Passage ▸
Difference-in-differences

Video walk-through

If you want to follow along with this example, you can download the data below:

There’s a set of videos that walks through each section below. To make it easier for you to jump around the video examples, I cut the long video into smaller pieces and included them all in one YouTube playlist.

You can also watch the playlist (and skip around to different sections) here:

Program background

In 1980, Kentucky raised its cap on weekly earnings that were covered by worker’s compensation. We want to know if this new policy caused workers to spend more time unemployed. If benefits are not generous enough, then workers could sue companies for on-the-job injuries, while overly generous benefits could cause moral hazard issues and induce workers to be more reckless on the job, or to claim that off-the-job injuries were incurred while at work.

The main outcome variable we care about is log_duration (in the original data as ldurat, but we rename it to be more human readable), or the logged duration (in weeks) of worker’s compensation benefits. We log it because the variable is fairly skewed—most people are unemployed for a few weeks, with some unemployed for a long time. The policy was designed so that the cap increase did not affect low-earnings workers, but did affect high-earnings workers, so we use low-earnings workers as our control group and high-earnings workers as our treatment group.

Work to complete ▸ Check each statement against the difference-in-differences page and reply yes or no according to whether the two agree, quoting word for word the part of the page that decides it: (a) Kentucky lowered its cap on weekly earnings covered by worker's compensation in 1980. (b) The logged duration of benefits is measured in weeks. (c) High-earnings workers serve as the control group.

Data provided ▸

Properties predicted by machine learning for known or invented materials (not calculations):

ML-r²SCAN+U predicts that sodium manganese fluoride (Na2MnF6) in P-3m1, #164 has a phonon cut-off frequency ν_max of 697 cm^-1. ML-r²SCAN gives C10H12N2O7 in P1, #1 a phonon cut-off frequency ν_max of 3504 cm^-1. ML-r²SCAN+rVV10 gives bismuth barium selenide (Bi2Ba3Se6) in R-3m, #166 a phonon cut-off frequency ν_max of 192 cm^-1. ML-r²SCAN+U predicts that zinc manganese chromium fluoride (ZnMnCr2F8) in C2/m, #12 has a phonon cut-off frequency ν_max of 559 cm^-1. ML-r²SCAN predicts that RbZn2(BO3)Cl2 in R32 has a phonon cut-off frequency ν_max of 1304 cm^-1. ML-r²SCAN+U predicts that La2NiO4 in P42/ncm has a phonon cut-off frequency ν_max of 688 cm^-1. ML-r²SCAN+rVV10 predicts that Cs3Ge2Cl9 in P3m1, #156 has a phonon cut-off frequency ν_max of 331 cm^-1. ML-r²SCAN gives Ba3La3InGa2S12 in P21212 a phonon cut-off frequency ν_max of 398 cm^-1. ML-r²SCAN+rVV10 gives Br in Fmmm a phonon cut-off frequency ν_max of 224 cm^-1. ML-r²SCAN gives Na2FH4 in I4/mmm a phonon cut-off frequency ν_max of 2241 cm^-1. ML-r²SCAN+rVV10 gives rubidium bromide (RbBr) in Pm-3m, #221 a phonon cut-off frequency ν_max of 134 cm^-1. ML-r²SCAN+rVV10 gives CaSn9Hg2Te4Se8 in P-1 a phonon cut-off frequency ν_max of 206 cm^-1. ML-r²SCAN+rVV10 predicts that copper gallium yttrium selenide (Cu2GaYSe4) in I-4, #82 has a phonon cut-off frequency ν_max of 260 cm^-1. ML-r²SCAN predicts that Mg2Zn3Cd2Hg3Te4Se6 in P2/c, #13 has a phonon cut-off frequency ν_max of 312 cm^-1. ML-r²SCAN gives cobalt phosphide (CoP4) in P21/c, #14 a phonon cut-off frequency ν_max of 505 cm^-1. ML-r²SCAN gives erbium ruthenium germanide (ErRuGe) in F-43m, #216 a phonon cut-off frequency ν_max of 221 cm^-1.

Answer to the problem ▸
(a) No: "In 1980, Kentucky raised its cap on weekly earnings that were covered by worker’s compensation."
(b) Yes: "the logged duration (in weeks) of worker’s compensation benefits"
(c) No: "we use low-earnings workers as our control group and high-earnings workers as our treatment group"